We mourn…

…the passing of our dear colleague Prof. Thomas Elsaesser, whose enormous dedication to the manifold connections between film and history was a substantial part of his oeuvre. We will miss him dearly.

Born in 1943 in Berlin, Thomas Elsaesser was German by birth, and yet truly a citizen of the world. Elsaesser moved to Great Britain to study in 1963, which became his adopted home for many years. After having spent some time at the Sorbonne in Paris, he had not yet decided upon a subject of study. Eventually, his doctoral thesis would come to analyze the work of two historians who had studied the French Revolution.

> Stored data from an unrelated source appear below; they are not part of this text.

Relaxed crystal structures

Ag3NbSe4 (I-42m), relaxed in r2SCAN+rVV10:
{"group": "I-42m", "cell": {"a": 6.004, "c": 11.651}, "sites": [["Nb", "2a", 0, 0, 0], ["Ag", "2b", 0, 0, 0.5], ["Ag", "4d", 0, 0.5, 0.25], ["Se", "8i", 0.2338, 0.2338, 0.1187]]}

KAg2NbSe4 (I-42m), relaxed in r2SCAN+rVV10:
{"group": "I-42m", "cell": {"a": 7.105, "c": 8.631}, "sites": [["Nb", "2a", 0, 0, 0], ["K", "2b", 0, 0, 0.5], ["Ag", "4d", 0, 0.5, 0.25], ["Se", "8i", 0.1978, 0.1978, 0.1587]]}

Ag3NbSe3S (R3m), relaxed in r2SCAN+rVV10:
{"group": "R3m", "cell": {"a": 8.494, "c": 10.828}, "sites": [["Nb", "3a", 0, 0, 0], ["S", "3a", 0, 0, 0.2152], ["Se", "9b", -0.16, 0.16, -0.0749], ["Ag", "9b", -0.1664, 0.1664, 0.1669]]}

AgZnNbSe4 (P-42m), relaxed in r2SCAN+rVV10:
{"group": "P-42m", "cell": {"a": 5.576, "c": 6.291}, "sites": [["Nb", "1a", 0, 0, 0], ["Ag", "1c", 0, 0, 0.5], ["Zn", "1d", 0.5, 0.5, 0], ["Se", "4n", 0.2486, 0.2486, 0.2263]]}

Relaxed structures: In0.1875Al0.6875Ga0.125N/In0.0625Al0.625Ga0.3125N on GaN(10−10)

Each layer is strained to the substrate's lattice, and an alloy is one quasirandom cell.

Bulk In0.0625Al0.625Ga0.3125N, strained in its (10-10) plane (10 Al, 5 Ga, 1 In and 16 N atoms), relaxed in r2SCAN+rVV10:
32
Lattice="10.362 0 0 0 6.364 0 0 -3.182 5.4164" pbc="T T T"
N 0.64 1.559 0.886
Al 3.86 1.579 0.907
N 5.759 1.577 0.916
Al 9.07 1.599 0.898
N 0.63 4.807 0.882
Al 3.872 4.785 0.905
N 5.779 4.786 0.878
Al 9.056 4.763 0.891
N 8.412 3.18 1.657
Al 1.275 0 1.802
N 3.214 -0.002 1.797
Ga 6.474 0 1.804
N 8.481 0 1.795
Ga 1.336 3.186 1.775
N 3.301 3.185 1.752
Ga 6.447 3.181 1.778
N 0.655 0.004 3.622
Al 3.858 0.003 3.607
N 5.767 0.036 3.625
Al 9.067 0.006 3.625
N 5.866 3.147 3.642
Ga 3.874 3.179 3.626
In 9.096 3.172 3.63
N 0.867 3.182 3.659
Al 1.331 -1.568 4.52
Ga 6.447 -1.566 4.519
N 3.241 -1.544 4.531
N 3.237 1.544 4.535
Al 1.333 1.571 4.522
Al 6.44 1.565 4.524
N 8.404 -1.461 4.574
N 8.341 1.457 4.576

A superlattice of the two layers (42 Al, 14 Ga, 8 In and 64 N atoms), relaxed in r2SCAN:
128
Lattice="10.362 0 0 0 6.364 0 0 0 21.8792" pbc="T T T"
N 5.943 1.458 0.894
N 0.7 1.588 0.884
In 3.837 1.585 0.916
N 0.659 4.781 0.928
N 5.729 4.92 0.871
Al 9.125 1.593 0.976
Al 3.82 4.791 0.97
Al 9.112 4.754 0.981
Al 1.25 0.011 1.827
Al 1.246 3.176 1.835
In 6.541 3.218 1.832
Al 6.514 6.345 1.832
N 8.665 3.174 1.91
N 3.162 3.307 1.942
N 3.137 6.249 1.947
N 8.451 6.348 1.851
N 5.846 0.009 3.629
N 0.566 0.16 3.581
N 0.627 3.036 3.613
Al 3.904 0.012 3.674
Al 9.046 0.025 3.677
Al 9.115 3.146 3.723
Al 3.862 3.176 3.701
N 5.754 3.177 3.777
N 3.386 4.791 4.487
Al 1.293 1.585 4.583
N 3.232 1.58 4.614
Ga 6.463 1.601 4.621
N 8.455 1.587 4.629
In 1.275 4.796 4.561
Ga 6.523 4.766 4.581
N 8.544 4.766 4.598
N 0.68 1.598 6.418
Al 9.13 1.597 6.424
N 5.713 1.728 6.418
N 6.013 4.661 6.419
Al 3.8 1.607 6.471
Al 9.093 4.749 6.456
In 3.897 4.756 6.515
N 0.64 4.759 6.579
N 8.658 0.011 7.337
N 8.448 3.147 7.342
Al 6.522 3.157 7.348
Al 1.242 0.009 7.38
In 6.537 0.056 7.396
Al 1.246 3.167 7.389
N 3.163 0.136 7.481
N 3.136 3.043 7.497
N 5.827 3.184 9.132
N 0.56 3.301 9.14
N 0.617 6.248 9.147
Al 3.893 3.166 9.229
Al 9.032 3.191 9.167
Al 9.101 6.343 9.168
Al 3.847 0.009 9.253
N 5.733 6.351 9.336
In 1.295 1.603 10.145
Ga 6.463 1.597 10.132
N 8.482 1.565 10.06
Al 1.275 4.768 10.085
N 3.214 4.76 10.101
Ga 6.466 4.757 10.13
N 8.444 4.788 10.056
N 3.421 1.599 10.166
Al 9.027 1.567 11.898
N 0.642 4.813 11.906
Al 3.839 4.788 11.916
N 5.751 4.777 11.945
Al 9.066 4.793 11.858
Al 3.905 1.573 11.967
N 5.804 1.584 11.96
N 0.552 1.557 12.13
N 8.397 3.196 12.602
N 3.208 0 12.837
N 3.292 3.181 12.777
Ga 6.444 3.191 12.821
N 8.461 6.346 12.827
Ga 1.325 3.198 12.853
Al 1.264 6.349 12.89
Ga 6.47 6.353 12.852
Al 3.849 0.002 14.646
In 9.078 3.172 14.608
N 5.76 0.037 14.671
Al 9.061 0 14.663
N 5.864 3.146 14.682
N 0.848 3.192 14.729
Ga 3.867 3.181 14.656
N 0.646 6.352 14.698
N 3.226 1.547 15.567
N 8.343 1.465 15.61
Al 1.317 1.573 15.575
Al 6.437 1.567 15.566
Al 1.319 4.793 15.587
N 3.232 4.818 15.556
Ga 6.443 4.795 15.56
N 8.4 4.89 15.61
N 5.772 1.61 17.335
Al 3.855 4.764 17.339
N 0.625 1.628 17.356
Al 3.86 1.607 17.354
Al 9.053 1.587 17.357
N 0.628 4.741 17.359
N 5.754 4.757 17.37
Al 9.064 4.776 17.36
N 8.412 6.362 18.132
Ga 6.445 0 18.218
N 3.21 3.2 18.227
Ga 1.32 6.363 18.246
N 3.286 6.357 18.179
Al 1.268 3.189 18.268
Ga 6.468 3.186 18.271
N 8.473 3.184 18.281
Al 3.854 3.208 20.027
Ga 3.872 6.344 20.043
N 0.642 3.204 20.085
N 5.771 3.22 20.107
Al 9.068 3.195 20.119
N 0.839 6.345 20.13
N 5.872 6.33 20.073
In 9.072 6.333 20.127
N 3.177 1.64 20.792
Al 1.295 1.616 20.949
Ga 6.494 1.599 20.955
N 3.236 4.726 21.02
Al 1.327 4.751 21.011
Al 6.421 4.771 21.003
N 8.45 1.729 21.097
N 8.332 4.618 21.13

Relaxed crystal structures

CuScS2 (Pnma), relaxed in r2SCAN+rVV10:
{"group": "Pnma", "cell": {"a": 12.666, "b": 3.743, "c": 6.057}, "sites": [["Sc", "4c", 0.1329, 0.25, -0.0077], ["Cu", "4c", 0.9495, 0.25, 0.3822], ["S", "4c", 0.7872, 0.25, 0.2289], ["S", "4c", 0.9581, 0.25, 0.7638]]}

LiIrS2 (R-3m), relaxed in r2SCAN+rVV10:
{"group": "R-3m", "cell": {"a": 3.592, "c": 17.026}, "sites": [["Li", "3a", 0, 0, 0], ["Ir", "3b", 0, 0, 0.5], ["S", "6c", 0, 0, 0.2368]]}

LiIrS2 (Fd-3m), relaxed in r2SCAN:
{"group": "Fd-3m", "origin": 2, "cell": {"a": 10.128}, "sites": [["Li", "16c", 0, 0, 0], ["Ir", "16d", 0.5, 0.5, 0.5], ["S", "32e", 0.2644, 0.2644, 0.2644]]}

LiIrS2 (Pnma), relaxed in r2SCAN:
{"group": "Pnma", "cell": {"a": 11.176, "b": 3.609, "c": 5.985}, "sites": [["Ir", "4c", 0.1375, 0.25, 0.0632], ["Li", "4c", 0.8871, 0.25, 0.4008], ["S", "4c", 0.7445, 0.25, 0.0827], ["S", "4c", 0.981, 0.25, 0.7899]]}

NaIrS2 (Fd-3m), relaxed in r2SCAN+rVV10:
{"group": "Fd-3m", "origin": 2, "cell": {"a": 10.328}, "sites": [["Na", "16c", 0, 0, 0], ["Ir", "16d", 0.5, 0.5, 0.5], ["S", "32e", 0.2687, 0.2687, 0.2687]]}

NaIrS2 (P63/mmc), relaxed in r2SCAN+rVV10:
{"group": "P6_3/mmc", "cell": {"a": 3.615, "c": 12.726}, "sites": [["Ir", "2a", 0, 0, 0], ["Na", "2b", 0, 0, 0.25], ["S", "4f", "1/3", "2/3", 0.0924]]}
Relaxed structures: NaLiNb2O6

One point defect at a time was put into NaLiNb2O6: Na-on-Li antisite; Li-on-Nb antisite (site 1 of 2); Nb interstitial. The perfect cell has 40 atoms. Its lattice was held, and the atoms relaxed.

NaLiNb2O6 (R3), relaxed in LDA (Quantum ESPRESSO):
{"group": "R3", "cell": {"a": 5.231, "c": 14.476}, "sites": [["Li", "3a", 0, 0, 0.3549], ["Na", "3a", 0, 0, 0.6385], ["Nb", "3a", 0, 0, 0.1459], ["Nb", "3a", 0, 0, 0.8525], ["O", "9b", 0.0133, 0.372, 0.4251], ["O", "9b", 0.0733, 0.7225, 0.9109]]}

A neutral Na-on-Li antisite in NaLiNb2O6 (R3), 40-atom cell, relaxed in LDA (Quantum ESPRESSO):
{"group": "R3", "cell": {"a": 10.461, "c": 14.476}, "sites": [["Li", "9b", 0.0008, 0.5031, 0.3566], ["Na", "3a", 0, 0, 0.3577], ["Na", "3a", 0, 0, 0.6405], ["Na", "9b", 0.0028, 0.501, 0.6379], ["Nb", "3a", 0, 0, 0.1417], ["Nb", "3a", 0, 0, 0.854], ["Nb", "9b", 0.1666, 0.3334, 0.1853], ["Nb", "9b", 0.1669, 0.8316, 0.4811], ["O", "9b", 0.0064, 0.7027, 0.5797], ["O", "9b", 0.009, 0.2013, 0.5766], ["O", "9b", 0.0183, 0.8447, 0.09], ["O", "9b", 0.0199, 0.3495, 0.0909], ["O", "9b", 0.0218, 0.1576, 0.2388], ["O", "9b", 0.1446, 0.6742, 0.0914], ["O", "9b", 0.1575, 0.1478, 0.7607], ["O", "9b", 0.1761, 0.0389, 0.913]]}

A neutral Li-on-Nb antisite (site 1 of 2) in NaLiNb2O6 (R3), 40-atom cell, spin-polarized, relaxed in LDA (Quantum ESPRESSO):
{"group": "R3", "cell": {"a": 10.461, "c": 14.476}, "sites": [["Li", "3a", 0, 0, 0.3598], ["Li", "3a", 0, 0, 0.8321], ["Li", "9b", 0.0033, 0.4952, 0.3612], ["Na", "3a", 0, 0, 0.6468], ["Na", "9b", 0.0056, 0.5063, 0.636], ["Nb", "3a", 0, 0, 0.1454], ["Nb", "9b", 0.0011, 0.4923, 0.8495], ["Nb", "9b", 0.1585, 0.8197, 0.4761], ["O", "9b", 0.0014, 0.3159, 0.4241], ["O", "9b", 0.0157, 0.2139, 0.5826], ["O", "9b", 0.0197, 0.156, 0.2413], ["O", "9b", 0.0255, 0.8503, 0.0902], ["O", "9b", 0.0348, 0.6693, 0.2422], ["O", "9b", 0.1631, 0.681, 0.0933], ["O", "9b", 0.1639, 0.1638, 0.7587], ["O", "9b", 0.1814, 0.4591, 0.5835]]}

A neutral Nb interstitial in NaLiNb2O6 (R3), 40-atom cell, spin-polarized, relaxed in LDA (Quantum ESPRESSO):
41
Lattice="0 -6.0398 -4.8254 -5.2307 3.0199 -4.8254 5.2307 3.0199 -4.8254" pbc="T T T"
Nb 0.047 0.043 -12.416
O 0.614 -1.38 -11.045
O -1.471 0.298 -10.99
O 1.083 1.261 -11.047
Na -2.667 -1.463 -10.374
Na 2.632 -1.649 -10.123
Na -0.079 3.053 -10.105
Li -0.171 -0.035 -9.458
O -3.568 0.022 -8.585
O -3.557 -2.782 -8.534
O -0.953 -1.618 -8.516
O 4.216 -1.587 -8.365
O 2.011 -0.073 -8.415
O 1.569 2.744 -8.412
O 1.71 -2.955 -8.293
O -0.844 1.634 -8.317
O -0.713 4.506 -8.348
Nb -0.041 -3.081 -7.521
Nb -2.555 -1.285 -7.503
Nb -2.549 1.362 -7.508
Nb 2.59 -1.528 -7.061
Nb 2.621 1.502 -7.136
Nb -0.014 3.056 -7.042
O 0.482 -4.484 -6.175
O -1.554 -2.724 -6.159
O 0.915 -1.798 -6.229
O -4.094 1.697 -6.169
O -1.617 2.753 -6.164
O -2.068 0.05 -6.017
O 3.053 -0.015 -5.955
O 1.074 1.872 -5.975
O 3.711 2.641 -6.024
Na 0.12 0.033 -5.268
Nb -2.593 -1.552 -4.834
Li 0.009 -3.199 -4.603
Li -2.54 1.751 -4.628
Li 2.615 1.441 -4.256
O -0.959 -1.304 -3.579
O 1.621 -0.097 -3.497
O -0.797 1.445 -3.539
Nb 0.093 -0.062 -2.296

The thesis was a contribution to comparative literature, and back then, he must have envisioned a career in this field, but the year 1968 found him as an editor of the “Brighton Film Review”, subsequently titled “Monogram”. He kept editing the journal while he was teaching English and French Literature, and shortly afterwards founded the first department entirely focused on film. Literature and history had finally led him to film studies. He would come to help define this new dynamic field of academic study, while teaching at the University of Amsterdam. This is where, from 1991 onwards, he explored the many facets of the fairly new discipline of film studies, focusing on Hollywood cinema, German cinema during the Weimar Republic, questions of genre, and connections between film and history. He also dedicated much attention to the work of filmmakers such as Rainer Werner Fassbinder and Harun Farocki. His book on Fritz Lang’s Metropolis remains the work of reference, and his movie Sonneninsel (2017) about the history of his family and the connections to reformer Leberecht Migge marked his departure as a film director and film writer.

We will miss him as a colleague, critic and advisor. We will also miss him as a guest speaker and brilliant contributor to the International Bremen Film Conference that he regularly visited since its very beginnings in the 1990s.